Men

A widow (Jessie Buckley) heads for a recuperative holiday in the English countryside, and soon finds that being a woman isn’t all it’s cracked up to be.

Rambling in the Men-dips.

The culmination of a wave of increasingly stupid and pretentious horror films, Men combines the folk nonsense of Lamb, the mindless repetition of Mother! and the accidental racism of Last Night in Soho. Like Midsommar it alternates between flashbacks to our heroine’s domestic trauma and her ill-advised getaway where some (extremely self-conscious) weirdness happens – in this case Rory Kinnear wearing a series of ludicrous disguises.

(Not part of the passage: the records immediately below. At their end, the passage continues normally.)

DFT results

## SiC (space group P63mc), Bi migration by the vacancy mechanism, 4H, on Si's site, paired with a vacancy of Si, charge +1, unpaired electrons: 2
r2SCAN results
remark: The figure for the path's top over the lowest pair with no antisite is too high
top of the highest hop in which the guest moves: 5.03 eV

## triclinic C₁₂H₁₁CdCl₂N₅O₃ (space group P-1), neutral O vacancy, 2i, frac. coords. 0.09 0.29 0.13, μ_O at the O-rich limit
r²SCAN+rVV10 results
defect formation energy: 1.65 eV

## Ag2In2TeSe3 (space group C2), (001) surface, ending in Se over In, from the bulk band edges
HSE06 results
electron affinity: 5.02 eV

## columbite O₂Ti, self-trapped hole (STH)
r2SCAN results
trapping energy: 0.31 eV
level above valence band: 1.20 eV
distortion energy: 0.89 eV
hopping barrier: 0.15 eV

## tetragonal CuLaOS (space group P4/nmm), O-on-S antisite defect, growth conditions most conducive to defect formation
r²SCAN with HSE06 band edges results
formation energy with Fermi level in mid gap: 1.69 eV

## orthorhombic BaNiO₂ (space group Cmcm), substitutional Y impurity at the Ba site
HSE06 results
transition level above valence band (+1/0): 1.87 eV
transition level below conduction band (+1/0): 0.81 eV

## monoclinic CdCu₂SSnTe₃ (space group Cm), substitutional F impurity at the S site, growth conditions most conducive to defect formation
r²SCAN+rVV10 with HSE06 band edges results
formation energy with Fermi level in mid gap: 1.55 eV

## Ag₂F₇GaNi weberite, (001) surface, terminated by 4 F, with Ag₂Ga₂ beneath, from the bulk band edges
r²SCAN+U results
electron affinity: 4.31 eV

## monoclinic HfO₂ (space group P2₁/c), substitutional N impurity at the O site paired with a Li interstitial defect
PBE0 results
remark: N_O–Li_i(+6) may not be converged; N_O(+5) may not be converged
binding energy (positive if they attract) (N_O(+5) + Li_i(+1) → N_O–Li_i(+6)): -0.32 eV

## triclinic B₆Ba₂O₁₃Zn₂ (space group P-1), (001) surface, Zn-terminated, with 2 O beneath
r2SCAN results
filled surface states above valence top: 0.28 eV
tensile surface stress averaged over directions: -0.3 N/m

## chalcopyrite GeMgSb₂, (110) surface, Sb-terminated, with MgGe beneath
r²SCAN+rVV10 results
empty surface states below conduction bottom: 0.41 eV
tensile surface stress averaged over directions: 0.7 N/m

## tetragonal Ag₂Si₂Y (space group I4/mmm), (001) surface, terminated by a half-occupied layer of Ag, with Si beneath
r2SCAN results
surface energy: 1.26 J/m²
First-principles data

compound  space group  system  theory  interstitial hydrogen binding energy [eV]  change in cell volume induced by one extra hydrogen atom [Å^3]  M_tot(host cell + one H atom) − M_tot(host cell) [μ_B]
Ga6Cu3Co  P3m1, no. 156  H interstitial (H_i)  r2SCAN  -0.78  3.9  0.00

formula & case & functional & remark & log₁₀ K$_{bind}$ (25 °C) \\
\hline
aqueous-phase ligand exchange equilibrium [Fe(C$_{2}$H$_{7}$NO)(H$_{2}$O)$_{5}$]³⁺ + C$_{2}$H$_{7}$NO ⇄ [Fe(C$_{2}$H$_{8}$NO)$_{2}$(OH)$_{2}$(H$_{2}$O)$_{2}$]³⁺ + H$_{2}$O & ligand, in any protonation state: ethanolamine & ωB97M-V/C-PCM//B3LYP-D4 with no outer waters & the same calculation in ωB97M-V/SMD missed its lab check & 13.1 \\
aqueous equilibrium [Ni(H2O)6]²⁺ + P2O7⁴⁻ ⇌ [Ni(P2O7)(H2O)4]²⁻ + 2 H2O & ligand, in any protonation state: pyrophosphate & r2SCAN-D4/SMD//B3LYP-D4 with 12 explicit outer waters & the same calculation in ωB97M-V/SMD missed its lab check; the method's mean absolute error on like measurements is 1.9 log units & 14.3 \\
reaction of [Pt(H$_{2}$O)$_{4}$]²⁺ with C$_{2}$H$_{3}$O$_{2}$⁻ in water to give [Pt(C$_{2}$H$_{3}$O$_{2}$)(H$_{2}$O)$_{3}$]⁺ and H$_{2}$O & ligand, in any protonation state: acetate & PBE0-D3(BJ)/SMD//B3LYP-D4 with 12 explicit outer waters & the same calculation in ωB97M-V/SMD missed its lab check; the method's mean absolute error on like measurements is 2.2 log units & 5.5 \\
reaction [Cr(HO$_{2}$)$_{2}$(H$_{2}$O)$_{4}$]⁺ + HO$_{2}$⁻ ⇌ [Cr(HO$_{2}$)$_{3}$(H$_{2}$O)$_{3}$] + H$_{2}$O in water & ligand, in any protonation state: peroxide & PBE0-D3(BJ)/SMD//B3LYP-D4 with 12 explicit outer waters & the same calculation in ωB97M-V/SMD missed its lab check; the method's mean absolute error on like measurements is 2.2 log units & 3.8 \\
aqueous-phase ligand exchange equilibrium [Ru(NH$_{3}$)$_{2}$(H$_{2}$O)$_{4}$]³⁺ + NH$_{3}$ ⇄ [Ru(NH$_{3}$)$_{3}$(H$_{2}$O)$_{3}$]³⁺ + H$_{2}$O & - & PBE0-D3(BJ)/SMD//B3LYP-D4 with 12 explicit outer waters & the same calculation in ωB97M-V/SMD missed its lab check; the method's mean absolute error on like measurements is 2.2 log units & 5.3 \\
the aqueous equilibrium [In(H2O)6]³⁺ + C6H12NO4⁻ ⇌ [In(C6H12NO4)(H2O)3]²⁺ + 3 H2O & ligand, in any protonation state: bicinate & PBE0-D3(BJ)/SMD//B3LYP-D4 with 12 explicit outer waters & the same calculation in ωB97M-V/SMD missed its lab check; the method's mean absolute error on like measurements is 2.2 log units & 10.4 \\
the aqueous equilibrium [Cu(H2O)6]²⁺ + C2H3N3 ⇌ [Cu(C2H3N3)(H2O)5]²⁺ + H2O & ligand, in any protonation state: 1,2,4-triazole & r2SCAN-D4/SMD//B3LYP-D4 with 12 explicit outer waters & the same calculation in ωB97M-V/SMD missed its lab check; the method's mean absolute error on like measurements is 1.9 log units & 3.4 \\
aqueous-phase ligand exchange equilibrium [In(H$_{2}$O)$_{6}$]³⁺ + C$_{2}$H$_{3}$N$_{3}$ ⇄ [In(C$_{2}$H$_{3}$N$_{3}$)(H$_{2}$O)$_{5}$]³⁺ + H$_{2}$O & ligand, in any protonation state: 1,2,3-triazole & DLPNO-CCSD(T)/CBS//B3LYP-D4 plus ωB97M-V/SMD solvation with no outer waters & the same calculation in ωB97M-V/SMD missed its lab check; the method's mean absolute error on like measurements is 9.5 log units & 2.3 \\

This conceit quickly proves more James McAvoy than Peter Sellers, not least because one of them is a child with Kinnear’s face awkwardly superimposed; an effect that rivals Lamb for shear stewepidity.

From the opening reveal that all the men are the same, the film’s entire trajectory is insultingly obvious to everyone except the protagonist. She never questions why all these people have the same face or bothers trying to leave, even being persuaded by her best friend to stay in this Being Rory Kinnear Airbnb. For all its efforts to dress up the high concept with random symbolism (forbidden fruit, pagan statues, dead animals), Men is entirely devoid of subtext. Writer/director Alex Garland tries (so very hard) to do for men what Get Out did for white people – and while Get Out was light on allegory itself, it had a wit and authenticity completely missing here.

Even on a technical level Men is flaccid, waving around its bad CGI and droning music in desperate attempts to be weird that ultimately numb you to the (inadvertently hilarious) body-horror climax. What is strange is that Ex Machina was so tightly plotted and well thought out, suggesting Garland thinks horror needs no such focus; an attitude sadly indicative of this trend, whatever you call the opposite of a Golden Age of horror. These movies are only “elevated” insofar as they are held aloft. Prevenge has more nuance, narrative and character than 100 Rorys Kinnear.